So, I recently started inversion and I have doubt in this solution . It's from "A beautiful Journey through Olympiad geometry " by Stefan Lozanovski. This Problem uses $\sqrt{BC}$
Here , I couldn't understand this line
Furthermore, the circles $\omega _1$
and $\omega_2$ are tangent to $(ABC)$ and to the parallel lines $\ell'$ and $BC$, so they are
symmetric with respect to the perpendicular bisector of $BC$.Thus, $D'$ and $E'$
are symmetric with respect to the perpendicular bisector of $BC$ as well.
I understood that it's enough to show that $D'E'\parallel BC $ , and I also observed that $\omega _1$
and $\omega_2$ are congruent . But the above lines aren't clear , can someone explain it ?
Thanks in advance !
Best Answer
It's basically Thales' theorem.

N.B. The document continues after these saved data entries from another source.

Simulation summary

Formula & Space group & System & Theory & Remark & Result & experimental value \\
\hline
CdO8Sc4Sr & No. 162 & - & r2SCAN & - & average electron effective mass 0.55 mₑ & - \\
SnPS3 & R-3 & - & r2SCAN+rVV10 & - & V/N 24 A^3/atom & SnPS3 (P21/c): volume 22.66 Å³/atom (diffraction) \\
IrMnO4 & No. 12 & - & HSE06+D3(BJ) & doubtful & magnetic moment per atom 0.3 μ_B/atom & - \\
GdO2 & No. 12 & - & PBEsol & - & V/N 13 A^3/atom & - \\
CdS2SeZn2 & No. 160 & - & r2SCAN & - & heat of formation -0.8 eV atom⁻¹ & - \\
strontium astatide (SrAt2) & No. 164 & in the unit cell of CaAt2 & HSE06+D3 & - & bulk modulus K 16 GPa & - \\
Cr2Ti3 & No. 139 & - & r2SCAN & - & V/N 15 A^3/atom & - \\
PtGe & P63/mmc & - & PBEsol & - & density of states within about 0.2 eV of the Fermi energy 0.436 states/eV per atom & - \\
O6PbSnTi2 & No. 38 & -0.5% uniaxial deformation along [100] & HSE06 & doubtful & mh* (harmonic average over directions) 0.634 mₑ & - \\
PSiTe2Ti2 & No. 115 & - & LDA & - & heat of formation -0.8 eV atom⁻¹ & - \\
Ir7Sb & No. 225 & - & GFN1-xTB (tight binding) & - & V/N 14 A^3/atom & - \\
BaO8SiV2 & No. 164 & - & PBEsol & - & modulus of rigidity (Hill average) 45.13 GPa; modulus of elasticity (Hill average) 115.5 GPa; elastic constant C11 189.9 GPa; elastic constant C12 93.73 GPa; elastic constant C13 42.04 GPa & - \\
AsP3 & No. 160 & -0.75% equibiaxial strain in (0001) & r2SCAN+D3(BJ) & doubtful & E_strained − E_unstrained -3.227 meV atom⁻¹ & - \\
In5Sn3 & No. 123 & - & optB88-vdW & - & V/N 29 A^3/atom & - \\
CoMn4Ni4Pt & No. 83 & +3% biaxial strain in (001), no Poisson relaxation & PBEsol & not the ground state & magnetic moment per atom 1.7 μ_B/atom & - \\
Cd3HgSe2Te2 & No. 160 & - & Stillinger-Weber (force field) & - & bulk modulus K 47 GPa & - \\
First-principles data

amorphous InGaZnO4 cooled from the melt at 3 K/ps, O atom (bonded to 2 In and 2 Ga; to 1 In, 2 Ga and 1 Zn without the defect; 2.46 Å from the defect) at interstitial H (charge -1; as H on metal; nearest metals Zn at 1.7 Å, Ga at 1.8 Å, Ga at 3.0 Å, Zn at 3.3 Å and Ga at 3.3 Å) by r2SCAN meta-GGA (remark: such values missed their lab check; a learned potential made the glass; usually not the lowest form at this charge; includes a lasting rearrangement of the glass; the sign means little, as η is near 1) → quadrupole coupling C_Q of ¹⁷O 3.69 MHz, field-gradient asymmetry η 0.98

DFT results

C15 ScIr2 (space group Fd-3m, cubic) was studied in r²SCAN, intrinsic part, bands filled at 300 K, where its SHC for spin along the spin-current direction (r2SCAN) equals 0 ħ/e S/cm and its spin-Hall conductivity (SHC) at the r²SCAN level equals -498 ħ/e S/cm.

crystal, symmetry, case, measured, method, remark, result
ordered MoSe₀.₅Te₁.₅, Pm, -, -, r2SCAN+rVV10, -, density of states within about 0.2 eV of the Fermi level 0.242 states/eV per atom
Cu₂Si, P4/nmm, -, -, PET-OMat-S (machine-learned potential), -, bulk modulus 124 GPa
K₂HfF₄Br₂, C2/m, -, -, GGA-PBEsol, -, static dielectric constant 5.8
Ir₂Ag₃, R-3m, -, -, HSE12s, -, calculated band gap 0.00 eV
ZnInGaSe2STe, P1, -, -, GGA-PBEsol, doubtful, static dielectric constant 11.5
TaWMo₃, I4mm, -, -, optB88-vdW, doubtful: it includes the strain energy of another functional's geometry, formation energy -0.11 eV per atom
AlP, P42/mnm, +1.5% biaxial strain in the (100) plane, -, GGA-PBEsol, -, volume 21.6 Å³ per atom
ordered K₀.₅Na₀.₅CN, C2/c, -, K0.5Na0.5CN (phase not stated): refractive index = 1.465 (at 589 nm), GGA-PBEsol, -, mean electronic relative permittivity 2.202; long-wavelength refractive index (mean over directions) 1.484
ordered Ga₀.₅Al₀.₅P, P3m1, +3.6% shear strain between [1-100] and [0001], -, GGA-PBEsol, without LO-TO splitting, highest zone-center phonon frequency 439 cm⁻¹
SrCoO₆Cl, P312, -, -, DD-RSH-CAM, -, calculated band gap 5.98 eV
AgZn3, I4/mmm, -, -, HSE03+SOC, doubtful, mean Fermi velocity 10.52 10⁵ m/s
LiNbO3-type MgTiO₃, -, -, MgTiO3 (R-3): volume = 10.25 Å³/atom (diffraction), rSCAN, -, volume 10.1 Å³ per atom
MgNbVO2F8, Cm, -, -, DD-RSH-CAM, -, calculated band gap 8.47 eV
Hf₂SiO, P6₃/mmc, "+1.5% biaxial strain in the (0001) plane, other dimensions held", -, GGA-PBEsol, without LO-TO splitting, highest zone-center phonon frequency 434 cm⁻¹
KTaAs₂, I-42d, -0.8% biaxial strain in the (001) plane, -, DD-r2SCANH, -, calculated smallest direct gap 1.136 eV
hexagonal Pd₂Ge, P-62m, -, -, vdW-DF-cx, -, density of states within about 0.2 eV of the Fermi level 0.247 states/eV per atom
RbKAgTiOF₅, Imm2, -, -, SCAN, doubtful: it includes the strain energy of another functional's geometry, formation energy -2.94 eV per atom
ordered Ti₀.₅Hf₀.₅S₀.₅Se₁.₅, P3m1, at 1.5 GPa, -, PBEsol+DMFT, -, largest lasting moment of a d shell in the paramagnet 0.054 μB; largest instantaneous moment of a d shell 1.457 μB; mass enhancement of the quasiparticles 1.085
ordered Mg₀.₅Zn₀.₅Cl₂, I-4, -, -, GGA-PBEsol, doubtful, volume 27.8 Å³ per atom
WIr₂Rh, Cmcm, -, -, BEEF-vdW, -, volume 14.7 Å³ per atom
BeS, P-3m1, "-3% biaxial strain in the (0001) plane, other dimensions held", -, r2SCAN+D3(BJ), without LO-TO splitting, highest zone-center phonon frequency 662 cm⁻¹
ScMoN₃, Ama2, -, -, r2SCAN meta-GGA, -, formation energy -0.99 eV per atom
Ir₂ZnAl, P4/mmm, -, -, DFT-LDA, -, volume 13.0 Å³ per atom
BaMgPF, P4/nmm, -, -, r2SCAN meta-GGA, -, lowest optical phonon at the zone centre (negative if imaginary) 77.33 cm⁻¹; mean lattice thermal conductivity at 300 K 6.032 W/(m K); lattice thermal conductivity across the c axis at 300 K 7.389 W/(m K); lattice thermal conductivity along the c axis at 300 K 3.317 W/(m K); mean lattice thermal conductivity at 300 K with a single isotope of each element 6.119 W/(m K)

Let $O_1,O_2,O$ be centers of $\{\omega_1', \omega_2',\odot(ABC)\}$. Thus, $O_1-D'-O$ and $O_2-E'-O$ are collinear. Trivially, $\omega_1'$ and $\omega_2'$ have same radius say $r$. Thus, $OO_1=OO_2=r+R$ where $R$ is radius of $\odot(ABC)$. Further, $OD'=OE'=R\overset{\text{Thales'}}{\implies} D'E'\|O_1O_2$ but $O_1O_2\| BC\implies D'E'\| BC$ so done.